In my physics book of "mathematical methods for physics", the author writes that line integral of a scalar function $\phi$ over a curve $C$ can be written as the following: $$\int_C\phi\,\text d{\textbf r}=\textbf{i}\int_C\phi(x,y,z)\,\text dx\,+\textbf{j}\int_C\phi(x,y,z)\,\text dy\,+\textbf{k}\int_C\phi(x,y,z)\,\text dz\,$$

Is it not supposed to be a numerical value? If we parametrize the curve $𝐶=𝑟(𝑡)$ with $𝑎≤𝑡≤𝑏$ then evaluate $\int_a^𝑏𝜙(𝑟(𝑡))|𝑣(𝑡)|𝑑𝑡$ we get such a number, not a vector. $𝑣(𝑡)$ is the derivative of $𝑟(𝑡)$ wrt $𝑡$

I posted this on MSE too: https://math.stackexchange.com/q/3479481/328520 but it was unhelpful.

It might come down to understanding the difference between $\int_C\phi\,\text d{\textbf r}$ and $\int_C\phi\,\text ds$. I have never seen a differential in the form of a vector in any of my calculus books.

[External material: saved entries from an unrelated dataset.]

Calculated properties

formula, space group, system, method, result, measured
Al₅InN₆, Cm, "V_N (q = 0) (site 3 of 6), 36-atom cell, from the pure elements", PET-OMat-S (machine-learned potential), E_f 4.59 eV, -
GaP, -, "(110) face, 7.7 Å film", r2SCAN meta-GGA, ionisation energy 5.61 eV, ionisation energy 6.01 eV ((110) face)
NbScS₄, P2/m, "nanosheet, 1 layer", optB88-vdW, density of states within about 0.2 eV of the Fermi energy 0.101 states/eV per atom, -
cubic SnBaO₃, -, -, LAK, volume per atom 14.5 A^3/atom, volume 13.87 Å³/atom (diffraction)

First-principles data

Within DFT (PBEsol), the band of the bend of SiH bonded to three Si (4 modes per cell) at the reacting site before the step H* + H* → H2(g) (at two bonded surface atoms (Si-H and Si-H)) on H-covered Si(110) (1.3 nm² cell) is found to have a mean harmonic wavenumber weighted by IR intensity of 595 cm⁻¹. an extra Zn atom in silicon-rich hydrogenated amorphous silicon nitride (SiN:H) with 13% H (mean over cells' lowest sites) was studied in r2SCAN meta-GGA (remark: not checked against measurements; the glass is a bond-switching model), where its charge-state transition level (0/2+) referenced to the VBM equals 0.37 eV.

YScAlN3 [Cm]; LDA (remark: doubtful: the gap is so narrow that the bands may be inverted); harmonic mean of the directional hole effective masses: 0.421 m0
hexagonal La2O3 [P-3m1], +3% biaxial strain in the (0001) plane, other dimensions held; PBEsol; harmonic mean of the directional hole effective masses: 1.771 m0; E_strain: 27.60 meV/atom; average in-plane normal stress (+ tensile, − compressive): 8.850 GPa
ordered Sn0.5Ge0.5S1.5Se0.5 [P1], +1.5% biaxial strain parallel to (001); rSCAN (remark: doubtful); harmonic mean of the directional hole effective masses: 1.080 m0
tetragonal lead titanate [P4mm], uniaxially strained by +0.8% along [110]; PBE; harmonic mean of the directional hole effective masses: 0.486 m0
nickel tantalate [P-1]; r2SCAN; harmonic mean of the directional hole effective masses: 4.831 m0; largest single-site spin moment (m_max): 1.629 μ_B; vs expt.: NiTa2O6 (P42/mnm): ordered moment = 1.93 μB (for Ni, at 2 K, by neutron diffraction, on a powder)
CaFCl [P4/nmm], -0.75% biaxial strain parallel to (001); PBE (remark: doubtful); harmonic mean of the directional hole effective masses: 5.572 m0
Al3PAs2 [Cm]; PBE; harmonic mean of the directional hole effective masses: 0.266 m0; isotropic shear modulus μ (Hill approximation): 42.14 GPa; VRH Young's modulus: 105.8 GPa; highest Γ-point phonon frequency of the simulation cell: 402.4 1/cm; total-energy difference E − E(ordered Imm2): 1.932 meV/atom
MgZn2O3 [Cmc2_1]; PBE (remark: doubtful); harmonic mean of the directional hole effective masses: 0.761 m0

Calculated properties

With r²SCAN, we obtain for the In_Si-B_Si complex in diamond cubic elemental silicon (charge -1, C3v symmetry, local vibrational mode: the only one, 2-fold degenerate) a harmonic vibrational frequency of 660 1/cm, a harmonic vibrational frequency (64-site supercell, single k-point) of 651 1/cm and a harmonic LVM frequency for ¹⁰B instead of ¹¹B at the defect B site of 686 1/cm.

Calculations on the band of the symmetric C-H stretch of CH3 bonded to Si (2 modes per cell) at the reacting site after the step O-H* + O-SiMe2(NMe2)* → (O)2SiMe2* + HNMe2 (earlier: SiMe2(NMe2)2 binds at O-H and loses NMe2 as HNMe2) on SiO2 (amorphous, surface OH: 4.1 nm⁻²) (1.5 nm² cell) with rev-vdW-DF2 (remark: such values missed their lab check in r2SCAN+rVV10; one small patch, and a learned potential made the glass; the product may have lower forms) yield an ω_harm (intensity-weighted mean) of 2947 1/cm.

Calculations on the band of the umbrella of CH3 bonded to N (2 modes per cell) at the reacting site after the step O-H* + SiMe2(NMe2)2 → O-SiMe2(NMe2)* + HNMe2 on hydroxylated monoclinic HfO2(-111), with 2.3 terminal OH and 2.3 bridging OH per nm² (1.3 nm² cell) with r2SCAN+rVV10 (remark: such values missed their lab check in r2SCAN+rVV10; the product may have lower forms) yield an ω_harm (intensity-weighted mean) of 1446 1/cm.

With r2SCAN+rVV10, we obtain for a gain peak (mostly the antisymmetric C-H stretch of CH3 bonded to N; the higher in wavenumber of 2 such) in the infrared difference spectrum (after less before, reacting groups only, field normal to the surface, 20 cm-1 line width) of the step N-H* + Hf(NMe2)4 → N-Hf(NMe2)3* + HNMe2 on AlN(10-10) with 1 ML NH2 atop surface Al and 1 ML H atop surface N (one per site) (0.9 nm² cell) (remark: noisy force constants; the product may have lower forms) a harmonic frequency of 3015 1/cm.

Calculations on the band of the N-H stretch of hydrogen-bonded NH2 bonded to two Si (the higher in wavenumber of 2 such; one mode per cell) at the reacting site after the step N-H* + MoCl5 → N-MoCl4* + HCl on β-Si3N4(0001) with NH2 and NH coverages of 6.0 and 6.0 nm⁻² (1.5 nm² cell) with r2SCAN+rVV10 (remark: such values missed their lab check in r2SCAN+rVV10; the product may have lower forms) yield a harmonic frequency of 3192 1/cm and a harmonic wavenumber after deuteration (H → D) of 2330 1/cm.

With r2SCAN+rVV10, we obtain for the band of the O-H stretch of hydrogen-bonded OH bonded to two Al (one mode per cell) on Al2O3 (amorphous, surface OH: 7.2 nm⁻²) (1.1 nm² cell) (remark: such values missed their lab check in r2SCAN+rVV10; one small patch, and a learned potential made the glass) a harmonic frequency of 3428 1/cm and a harmonic wavenumber after deuteration (H → D) of 2499 1/cm.

With RPBE at r2SCAN's lattice, we obtain for the N_i-P_C complex in 4H-carborundum (4H polytype, charge 0, C1 symmetry, local vibrational mode: the highest of 2 found about its light atoms, an asymmetric C-N-Si stretch) a harmonic vibrational frequency of 1290 1/cm.

With rev-vdW-DF2, we obtain for the band of the Ti-F stretch of F bonded to Ti (6 modes per cell) on fluorinated anatase TiO2(001), with 4.7 terminal F per nm² (1.3 nm² cell) (remark: such values missed their lab check in r2SCAN+rVV10; the real surface's full reconstruction is left out) an ω_harm (intensity-weighted mean) of 785 1/cm.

Calculated properties

zinc aluminum selenide Zn₃Al₂Se₆ (R3) by DFT-r2SCAN => directional harmonic mean hole mass ⟨1/mh*⟩⁻¹ 0.905 m_e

[strained cells' stresses (r²SCAN+rVV10)] GeSi2Se6 (space group C2/c): longitudinal modulus, as AMSET was given it = 51 GPa
[strained cells' stresses (r²SCAN)] K4ZnF6 (space group R-3c): longitudinal modulus, as AMSET was given it = 64 GPa
[strained cells' stresses (r²SCAN)] Li2BaSiTe4 (space group I-42m): longitudinal modulus, as AMSET was given it = 48 GPa
[strained cells' stresses (r²SCAN+rVV10)] CaBi2Se4 (space group R-3m): longitudinal modulus, as AMSET was given it = 66 GPa
[strained cells' stresses (r²SCAN)] LiSbTeO6 (space group P-31c): longitudinal modulus, as AMSET was given it = 122 GPa
[strained cells' stresses (r²SCAN+rVV10)] Li2MgGeTe4 (space group I-4): longitudinal modulus, as AMSET was given it = 42 GPa
[strained cells' stresses (r²SCAN+rVV10)] RbPSe3 (space group P3121): longitudinal modulus, as AMSET was given it = 28 GPa
[strained cells' stresses (r²SCAN+rVV10)] ordered Sn0.2Ge0.8Te0.8Se0.2 (space group R3m), temperature: 600, bands: hse06, carriers: holes, doping: 19: longitudinal modulus, as AMSET was given it = 73 GPa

Any help is greatly appreciated :)

Answer 1

Remember, you can think of integrals as just a continuous, infinite sum. You are adding up elements of $\phi\,\text d\mathbf r$ along the specified path. $\phi$ is a scalar multiplying a vector quantity $\text d\mathbf r$. So you are essentially just adding up a bunch of vectors. Thus, your integral gives you a vector quantity.